> _Given text_
▼▼▼

Add to this premise Jesus’ teaching about the Holy Spirit, that He takes what belongs to Jesus, upon His sitting at God’s right hand, and delivers it to us by declaration. What belongs to Jesus but heaven – fellowship with God, eternal life, blessedness, and so on. The Holy Spirit fills our vision with this reality, so that the mystery is revealed by faith in us. We truly see lurking behind earthly things heavenly realities. This, after all, is the theme of the book of Revelation, and the only way we can make sense of the Psalm, “The earth is full of the goodness of the Lord.”

So, as John reveals the setup for an account, the details matter. Why was Cana of Galilee significant? This was where He turned water into wine. This is where the sign of the new age was first given, where the sweet wine promised of old – wine dripping from the mountains – first began to flow. As such it’s also the beginning of the heavenly banquet. Drinking wine in the kingdom is what happens at the great wedding feast St. John witnessed in the Revelation: “Blessed are those who are called to the marriage supper of the Lamb!’ ”

So Cana is a real earthly place where a real wedding happened and a real Christ provided for a real feast. And it’s really “up” relative to the rest of the Gospel. We recognize this not only from geography – Capernaum being near the Sea of Galilee was lower – but in the text itself. Three times we hear the phrase “come down” or “going down” in reference to where the sick son was.

Because “down” is where the curse is, where the sick and dying are, where those “at the point of death” are. It’s the realm of Hades, where the “ruler of this world” reigns. It’s the realm of darkness into which Christ the light has dawned.

Well, Isaiah 9 promised us that, “By the way of the sea, beyond the Jordan, In Galilee of the Gentiles. The people who walked in darkness Have seen a great light; Those who dwelt in the land of the shadow of death, Upon them a light has shined.” This prophecy founds John’s comment twice that Jesus did this sign after coming out of Judea into Galilee.

So Capernaum is “down” relative to Cana. Jesus promised in John 6, “the bread of God is he who comes down from heaven and gives life to the world.” The nobleman seeks this same bread that the Canaanite woman sought when she begged for that crumb. Jesus had said the bread was for the children, and this nobleman was among those children.

▲▲▲

Please check each statement against the text on Cana and Capernaum, answering yes if it agrees or no if it does not, and quote the deciding words exactly: (a) Capernaum was higher than Cana; (b) John comments twice that Jesus did this sign after coming out of Judea into Galilee; (c) the nobleman was one of the children the bread was for.

> _Provided material_
▼▼▼

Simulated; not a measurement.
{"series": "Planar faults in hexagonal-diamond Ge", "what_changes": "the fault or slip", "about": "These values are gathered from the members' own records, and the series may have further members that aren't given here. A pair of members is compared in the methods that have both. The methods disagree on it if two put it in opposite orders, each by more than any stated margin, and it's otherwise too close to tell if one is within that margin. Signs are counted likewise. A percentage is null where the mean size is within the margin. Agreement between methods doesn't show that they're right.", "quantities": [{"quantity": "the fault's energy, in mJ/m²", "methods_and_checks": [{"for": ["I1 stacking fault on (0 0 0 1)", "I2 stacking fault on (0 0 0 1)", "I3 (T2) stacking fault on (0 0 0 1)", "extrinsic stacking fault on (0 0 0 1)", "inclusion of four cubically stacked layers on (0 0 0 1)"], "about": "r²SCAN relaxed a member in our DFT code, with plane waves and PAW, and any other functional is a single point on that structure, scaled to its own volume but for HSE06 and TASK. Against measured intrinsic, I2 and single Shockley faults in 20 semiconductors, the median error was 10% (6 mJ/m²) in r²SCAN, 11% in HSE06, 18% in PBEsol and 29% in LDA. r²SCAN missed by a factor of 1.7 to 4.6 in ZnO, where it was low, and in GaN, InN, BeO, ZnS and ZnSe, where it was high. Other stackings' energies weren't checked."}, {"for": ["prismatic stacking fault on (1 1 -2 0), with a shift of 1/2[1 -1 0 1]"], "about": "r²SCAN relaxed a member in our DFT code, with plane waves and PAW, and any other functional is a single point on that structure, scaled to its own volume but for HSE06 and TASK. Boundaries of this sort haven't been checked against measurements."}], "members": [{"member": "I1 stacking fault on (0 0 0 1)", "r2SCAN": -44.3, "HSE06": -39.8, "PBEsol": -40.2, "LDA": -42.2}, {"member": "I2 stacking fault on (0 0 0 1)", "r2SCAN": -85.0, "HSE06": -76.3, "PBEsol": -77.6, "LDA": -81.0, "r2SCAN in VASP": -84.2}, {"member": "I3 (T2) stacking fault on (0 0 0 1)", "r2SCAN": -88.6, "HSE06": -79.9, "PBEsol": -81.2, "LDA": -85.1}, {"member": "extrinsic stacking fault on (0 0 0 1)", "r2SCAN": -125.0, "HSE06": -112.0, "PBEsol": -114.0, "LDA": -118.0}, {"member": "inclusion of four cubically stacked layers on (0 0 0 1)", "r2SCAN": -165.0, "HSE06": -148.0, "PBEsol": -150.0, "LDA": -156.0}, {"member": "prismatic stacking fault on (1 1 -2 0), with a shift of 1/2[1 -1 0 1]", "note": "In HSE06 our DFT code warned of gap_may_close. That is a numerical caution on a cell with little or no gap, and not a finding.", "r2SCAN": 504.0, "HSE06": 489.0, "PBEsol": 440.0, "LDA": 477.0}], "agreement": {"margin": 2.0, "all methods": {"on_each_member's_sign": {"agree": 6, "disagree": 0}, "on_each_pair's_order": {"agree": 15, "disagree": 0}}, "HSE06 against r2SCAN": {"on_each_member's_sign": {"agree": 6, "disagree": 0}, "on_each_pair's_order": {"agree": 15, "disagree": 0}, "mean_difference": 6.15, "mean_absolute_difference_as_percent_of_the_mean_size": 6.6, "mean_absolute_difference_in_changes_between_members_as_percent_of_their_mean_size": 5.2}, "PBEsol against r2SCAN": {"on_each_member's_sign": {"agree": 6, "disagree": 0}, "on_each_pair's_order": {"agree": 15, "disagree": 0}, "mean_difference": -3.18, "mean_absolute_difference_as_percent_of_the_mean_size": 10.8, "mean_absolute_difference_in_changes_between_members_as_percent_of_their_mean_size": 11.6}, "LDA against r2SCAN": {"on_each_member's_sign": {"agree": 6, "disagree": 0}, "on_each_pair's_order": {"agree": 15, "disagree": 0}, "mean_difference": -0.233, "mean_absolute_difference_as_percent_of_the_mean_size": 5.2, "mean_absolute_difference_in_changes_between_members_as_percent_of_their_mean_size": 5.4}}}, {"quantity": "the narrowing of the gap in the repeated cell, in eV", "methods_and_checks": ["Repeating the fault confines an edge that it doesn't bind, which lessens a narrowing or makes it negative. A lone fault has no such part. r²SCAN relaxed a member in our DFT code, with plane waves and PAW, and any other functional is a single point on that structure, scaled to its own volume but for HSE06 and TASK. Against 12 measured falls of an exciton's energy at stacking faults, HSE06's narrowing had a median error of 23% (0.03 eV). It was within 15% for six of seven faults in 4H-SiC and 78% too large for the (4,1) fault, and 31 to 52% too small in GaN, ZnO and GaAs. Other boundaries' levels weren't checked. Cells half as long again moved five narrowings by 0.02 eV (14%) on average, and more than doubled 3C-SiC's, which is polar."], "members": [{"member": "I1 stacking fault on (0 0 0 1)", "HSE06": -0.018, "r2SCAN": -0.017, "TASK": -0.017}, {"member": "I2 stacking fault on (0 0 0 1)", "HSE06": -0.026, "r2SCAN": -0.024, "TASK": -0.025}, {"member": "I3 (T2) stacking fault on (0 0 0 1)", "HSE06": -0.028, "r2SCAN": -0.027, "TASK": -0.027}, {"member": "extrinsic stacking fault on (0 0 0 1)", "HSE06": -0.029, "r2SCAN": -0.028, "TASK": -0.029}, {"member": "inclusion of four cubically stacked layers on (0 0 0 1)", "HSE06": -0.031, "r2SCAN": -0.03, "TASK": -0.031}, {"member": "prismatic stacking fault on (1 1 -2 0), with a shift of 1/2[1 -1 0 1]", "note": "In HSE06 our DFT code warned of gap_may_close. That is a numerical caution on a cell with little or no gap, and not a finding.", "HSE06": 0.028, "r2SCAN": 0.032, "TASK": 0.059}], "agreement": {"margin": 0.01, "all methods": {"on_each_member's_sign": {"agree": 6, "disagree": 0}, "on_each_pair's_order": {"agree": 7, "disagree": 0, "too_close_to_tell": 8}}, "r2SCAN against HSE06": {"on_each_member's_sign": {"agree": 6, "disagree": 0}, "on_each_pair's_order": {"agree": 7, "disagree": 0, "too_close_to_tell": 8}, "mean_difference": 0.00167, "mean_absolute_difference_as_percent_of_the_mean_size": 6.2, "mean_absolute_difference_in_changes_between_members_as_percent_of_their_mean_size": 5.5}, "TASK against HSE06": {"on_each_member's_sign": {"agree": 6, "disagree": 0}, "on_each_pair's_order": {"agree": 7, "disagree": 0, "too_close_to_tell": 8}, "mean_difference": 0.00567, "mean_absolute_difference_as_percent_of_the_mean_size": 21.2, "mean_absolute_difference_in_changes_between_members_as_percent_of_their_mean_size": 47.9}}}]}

▲▲▲

> _Task response_
(a) No: "Capernaum being near the Sea of Galilee was lower"
(b) Yes: "John’s comment twice that Jesus did this sign after coming out of Judea into Galilee"
(c) Yes: "Jesus had said the bread was for the children, and this nobleman was among those children."